The final argument is that the presumption that a lost will has been revoked was not overcome by the evidence. After listening to all of the testimony, the chancellor was of the opinion that the will had either been lost or accidentally destroyed. He specifically found three things which supported that judgment. First, he found that all of those witnesses most familiar with Mrs. Tucker testified that during the period following the making of the will Mrs. Tucker became more and more forgetful and less able to care for herself and her affairs. She developed a habit of tucking things away and forgetting where she had put them. Papers were found all over the house after she died. Second, some seventeen months after the will was executed, Mrs. Tucker’s mental processes had so deteriorated that she was adjudged incompetent and a guardian was appointed to take care of her person and estate. She died in that status. Her condition weakened the presumption of intentional destruction. Finally, during the last six months of her life, she was confined to a nursing home where she was separated from her residence and personal belongings. There was no evidence that she returned to her home or had custody of its contents. The chancellor cited Markofske v. Cotter, 47 Wis. 2d 769, 178 N.W. 2d 9 (1970) for authority that when one is confined to a home without any control over one’s papers this is a fact to be considered in overcoming the presumption of revocation.

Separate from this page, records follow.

Calculated properties

When trisilylamine adsorbed on bare W(110) (coverage 0.88 per nm², reacted: split into Si3NH8 (on W) and H (on W), 1 Si-H bond opened) is calculated with vdW-DF2 (remark: the same calculation in r2SCAN+rVV10 missed its lab check; other products may be lower), the adsorption energy of the reacted state relative to the gas-phase molecule (negative if exothermic) is -3.18 eV.
We ran r2SCAN+rVV10 on Cl₂ adsorbed on the clean Ru(0001) surface (coverage 0.99 per nm², reacted: split into 2 × Cl (on Ru), 1 Cl-Cl bond opened) (remark: this method missed its lab check) and found that its adsorption energy of the reacted state relative to the gas-phase molecule (negative if exothermic) is -5.68 eV.
We ran HSE06-D3//r2SCAN+rVV10 on Ti(NMe2)4 adsorbed on Si(100)-(2×1), with one F on each dimer atom (coverage 0.85 per nm², reacted: split into TiC6H18N3F (with F from the surface, unbound) and C2H6N (on Si), 1 Ti-N bond opened) (remark: not checked against measurements; other products may be lower) and found that its adsorption energy of the reacted state relative to the gas-phase molecule (negative if exothermic) is -1.72 eV.
When atomic N adsorbed on amorphous Al2O3 with 7.2 OH per nm² (coverage 0.90 per nm², reacted: NH (with H from the surface, on O)) is calculated with rev-vdW-DF2//r2SCAN+rVV10 (remark: not checked against measurements; one small patch, and a learned potential made the glass; the surface is metastable, as it has a lower form; other products may be lower), the adsorption energy of the reacted state relative to the gas-phase molecule (negative if exothermic) is -2.56 eV.
We ran RPBE-D3//r2SCAN+rVV10 on SiMe3(NEt2) adsorbed on bare α-MoO3(010) (coverage 0.77 per nm², reacted: its Si on 1 O, rearranged, and in the adsorbate 1 Si-C bond opened and 1 C-N bond formed) (remark: not checked against measurements; electrons probably enter the slab's conduction band, so it's sensitive to the cell and method; other products may be lower) and found that its adsorption energy of the reacted state relative to the gas-phase molecule (negative if exothermic) is -1.95 eV.
When HBr adsorbed on the clean Ir(111) surface (coverage 0.98 per nm², reacted: split into Br (on Ir) and H (on Ir), 1 Br-H bond opened) is calculated with vdW-DF2 (remark: the same calculation in r2SCAN+rVV10 missed its lab check; other products may be lower), the adsorption energy of the reacted state relative to the gas-phase molecule (negative if exothermic) is -1.29 eV.
When SiH₄ precursor or reactant on an unpassivated β-Mo₂N(001) surface (coverage 0.69 per nm², reacted: split into SiH (on Mo) and 3 × H (on Mo), 3 Si-H bonds opened) is calculated with vdW-DF2 (remark: the same calculation in r2SCAN+rVV10 missed its lab check; the surface is metastable, as it has a lower form; other products may be lower), the adsorption energy of the reacted state relative to the gas-phase molecule (negative if exothermic) is -1.60 eV.
When ZnMe2 adsorbed on Si0.5Ge0.5(100)-(2×1), with one H on each dimer atom (coverage 0.82 per nm², reacted: split into ZnCH3 (on Ge) and CH3 (on Si), 1 Zn-C bond opened) is calculated with RPBE-D3//r2SCAN+rVV10 (remark: not checked against measurements; one random arrangement of the alloy; other products may be lower), the adsorption energy of the reacted state relative to the gas-phase molecule (negative if exothermic) is -0.69 eV.
When 2,2,6,6-tetramethyl-3,5-heptanedione (enol) adsorbed on bare Cu2O(111) (coverage 0.81 per nm², reacted: split into C11H19O2 (on Cu) and H (on O), 1 O-H bond opened) is calculated with HSE06-D3//r2SCAN+rVV10 (remark: other products may be lower), the adsorption energy of the reacted state relative to the gas-phase molecule (negative if exothermic) is -2.15 eV.
When NO at the H-terminated 4H-SiC(0001) surface, one H atom per topmost Si (coverage 1.02 per nm², reacted: NOH (with H from the surface, on Si)) is calculated with HSE06-D3//r2SCAN+rVV10 (remark: not checked against measurements; other products may be lower), the adsorption energy of the reacted state relative to the gas-phase molecule (negative if exothermic) is -1.29 eV.
We ran r2SCAN+rVV10 on O₂ on OH/H-terminated Ge(100)-(2×1), one of each per dimer, with the OH groups all on one side of the dimer row (coverage 0.78 per nm², reacted: 2 of its O on 1 Ge, inserted into a surface bond, and in the surface 1 Ge-Ge bond opened) (remark: not checked against measurements; other products may be lower) and found that its adsorption energy of the reacted state relative to the gas-phase molecule (negative if exothermic) is -1.54 eV.
When NH₂ on an a-HfO₂ surface with an OH density of 6.7 nm⁻² (coverage 0.84 per nm², reacted: NH3 (with H from the surface, on Hf)) is calculated with r2SCAN+rVV10 (remark: not checked against measurements; one small patch, and a learned potential made the glass; other products may be lower), the adsorption energy of the reacted state relative to the gas-phase molecule (negative if exothermic) is -1.15 eV.
We ran r2SCAN+rVV10 on F₂ precursor or reactant on an unpassivated β-Ga₂O₃(010) surface (coverage 0.73 per nm², reacted: split into 2 × F (on Ga), 1 F-F bond opened) (remark: not checked against measurements; the program warned about an electronic state; the gap nearly closes, so it's sensitive to the cell and method; the surface is metastable, as it has a lower form) and found that its adsorption energy of the reacted state relative to the gas-phase molecule (negative if exothermic) is -6.08 eV.
When Me3SiCl on pristine TiN(100) (coverage 0.86 per nm², reacted: split into SiC3H9 (on N and Ti) and Cl (on Ti), 1 Si-Cl bond opened) is calculated with vdW-DF2 (remark: the same calculation in r2SCAN+rVV10 missed its lab check; other products may be lower), the adsorption energy of the reacted state relative to the gas-phase molecule (negative if exothermic) is -0.92 eV.
When bis(N,N'-diisopropylacetamidinato)manganese adsorbed on α-cristobalite SiO2(101) with 4.9 single silanols per nm² (coverage 0.61 per nm², reacted: MnC16H36N4 (with H2 from the surface, on O), 2 Mn-N bonds opened) is calculated with HSE06-D3//r2SCAN+rVV10 (remark: the same calculation in r2SCAN+rVV10 missed its lab check; other products may be lower), the adsorption energy of the reacted state relative to the gas-phase molecule (negative if exothermic) is -3.42 eV.
When SiH₄ on pristine rutile-type TiO₂(110) (coverage 0.87 per nm², reacted: split into SiH3 (on O) and H (on O), 1 Si-H bond opened) is calculated with r2SCAN+rVV10 (remark: not checked against measurements; electrons probably enter the slab's conduction band, so it's sensitive to the cell and method; depends on the slab's thickness; other products may be lower), the adsorption energy of the reacted state relative to the gas-phase molecule (negative if exothermic) is -1.47 eV.
When MeSH adsorbed on Mo(110), with half a layer of O in threefold hollows (2×1) (coverage 0.89 per nm², reacted: split into CH3S (on Mo) and H (on Mo), 1 S-H bond opened) is calculated with RPBE (remark: not checked against measurements; other products may be lower), the adsorption energy of the reacted state relative to the gas-phase molecule (negative if exothermic) is -1.26 eV.
When O3 adsorbed on bare In0.5Ga0.5As(110) (coverage 0.69 per nm², reacted: split into O2 (on As and Ga) and O (on As and Ga), 1 O-O bond opened) is calculated with ωB97M-V//r2SCAN+rVV10 (remark: the same calculation in r2SCAN+rVV10 missed its lab check; the alloy is an ordered stand-in; other products may be lower), the adsorption energy of the reacted state relative to the gas-phase molecule (negative if exothermic) is -5.18 eV.
When trimethyl(pyrrolidino)silane adsorbed on bare Co(0001) (coverage 0.68 per nm², reacted: split into SiC6H14N (on Co) and CH3 (on Co), 1 Si-C bond opened) is calculated with vdW-DF2 (remark: the same calculation in r2SCAN+rVV10 missed its lab check; other products may be lower), the adsorption energy of the reacted state relative to the gas-phase molecule (negative if exothermic) is -0.33 eV.
We ran vdW-DF2 on SnCl₄ adsorbed on the clean Cu(111) surface (coverage 1.14 per nm², reacted: split into SnCl2 (on Cu) and 2 × Cl (on Cu), 2 Sn-Cl bonds opened) (remark: the same calculation in r2SCAN+rVV10 missed its lab check) and found that its adsorption energy of the reacted state relative to the gas-phase molecule (negative if exothermic) is -2.46 eV.
When ZrCp(NMe2)3 adsorbed on bare Ti(0001) (coverage 0.84 per nm², reacted: split into ZrC9H15N2 (on Ti), 4 × H (on Ti) and C2H4N (on Ti), 1 Zr-N and 4 C-H bonds opened) is calculated with vdW-DF2 (remark: the same calculation in r2SCAN+rVV10 missed its lab check; other products may be lower), the adsorption energy of the reacted state relative to the gas-phase molecule (negative if exothermic) is -7.25 eV.
When AlCl3 adsorbed on bare monoclinic ZrO2(-111) (coverage 0.75 per nm², reacted: split into AlCl2 (on O and Zr) and Cl (on Zr), 1 Al-Cl bond opened) is calculated with rev-vdW-DF2//r2SCAN+rVV10 (remark: not checked against measurements; counts from the monomer, though the vapour can be largely dimers; other products may be lower), the adsorption energy of the reacted state relative to the gas-phase molecule (negative if exothermic) is -3.08 eV.
When HBr adsorbed on hydroxylated wurtzite ZnO(10-10), with 3.0 terminal OH, 3.0 bridging OH and 3.0 H2O per nm² (coverage 0.75 per nm², reacted: split into Br (unbound) and H (on O), 1 Br-H bond opened) is calculated with HSE06-D3//r2SCAN+rVV10 (remark: not checked against measurements), the adsorption energy of the reacted state relative to the gas-phase molecule (negative if exothermic) is -1.48 eV.
We ran rev-vdW-DF2//r2SCAN+rVV10 on SiH₂I₂ adsorbed at the bare (110) facet of InP (coverage 0.68 per nm², reacted: split into SiH2I (on In and P) and I (on In), 1 I-Si bond opened) (remark: the same calculation in r2SCAN+rVV10 missed its lab check; other products may be lower) and found that its adsorption energy of the reacted state relative to the gas-phase molecule (negative if exothermic) is -1.82 eV.
When SiCl₄ adsorbed on the clean Nb(110) surface (coverage 0.81 per nm², reacted: split into SiCl (on Nb) and 3 × Cl (on Nb), 3 Si-Cl bonds opened) is calculated with vdW-DF2 (remark: the same calculation in r2SCAN+rVV10 missed its lab check; other products may be lower), the adsorption energy of the reacted state relative to the gas-phase molecule (negative if exothermic) is -5.62 eV.
We ran r2SCAN+rVV10 on ethanoic acid adsorbed on the clean (101̄0) face of AlN (coverage 1.08 per nm², reacted: split into C2H3O2 (on Al) and H (on N), 1 O-H bond opened) (remark: not checked against measurements; other products may be lower) and found that its adsorption energy of the reacted state relative to the gas-phase molecule (negative if exothermic) is -4.76 eV.
When acetic acid adsorbed on GaN(0001), with NH2 on three in four of the top Ga atoms and NH3 on the rest (coverage 0.95 per nm², reacted: split into C2H3O2 (unbound) and H (on N), 1 O-H bond opened) is calculated with r2SCAN+rVV10 (remark: not checked against measurements; the slab has an unscreened polarization field; other products may be lower), the adsorption energy of the reacted state relative to the gas-phase molecule (negative if exothermic) is -0.81 eV.
When SiH(NMe2)3 adsorbed on amorphous InGaZnO4 with 6.9 OH per nm² (coverage 0.86 per nm², reacted: split into SiC6H18N3 (on O) and H (on Ga), 1 Si-H bond opened) is calculated with rev-vdW-DF2//r2SCAN+rVV10 (remark: not checked against measurements; one small patch, and a learned potential made the glass; the surface is metastable, as it has a lower form; other products may be lower), the adsorption energy of the reacted state relative to the gas-phase molecule (negative if exothermic) is -1.98 eV.
When HCOOH on pristine rutile-type SnO₂(110) (coverage 0.78 per nm², reacted: split into CHO2 (on Sn) and H (on O), 1 O-H bond opened) is calculated with r2SCAN+rVV10 (remark: depends on the slab's thickness; other products may be lower), the adsorption energy of the reacted state relative to the gas-phase molecule (negative if exothermic) is -3.09 eV.
We ran vdW-DF2 on adsorption of PH₃ on Ta-terminated θ-TaN(0001) (bare) (coverage 1.12 per nm², reacted: split into PH (on Ta) and 2 × H (on Ta), 2 P-H bonds opened) (remark: the same calculation in r2SCAN+rVV10 missed its lab check; the surface is metastable, as it has a lower form; other products may be lower) and found that its adsorption energy of the reacted state relative to the gas-phase molecule (negative if exothermic) is -4.32 eV.
We ran r2SCAN+rVV10 on Ta(NMe2)5 adsorbed on β-Si3N4(0001) with 6.0 OH and 6.0 NH per nm² (coverage 0.67 per nm², reacted: TaC10H31N5 (with H from the surface, unbound)) (remark: not checked against measurements; the surface is metastable, as it has a lower form; other products may be lower) and found that its adsorption energy of the reacted state relative to the gas-phase molecule (negative if exothermic) is -1.33 eV.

On this record we cannot say that the chancellor was wrong in his findings. Consequently, the decree is affirmed.

Affirmed.

George Rose Smith, J., concurs. Holt, J., not participating.





Concurrence Opinion

George Rose Smith, Justice,

concurring. It may not be amiss to point out, for the information of the bar, that our jurisdiction of this case does not rest on Rule 29(1) (p), as the appellant asserts. Construction of the will is not involved. Rather, our jurisdiction is derived from Rule 29 (1) (c), encompassing the construction of statutes. The appellant argues that a Xerox copy of a will is not a “copy” within Ark. Stat. Ann. § 60-304 (Repl. 1971); so we are called upon to construe that statute.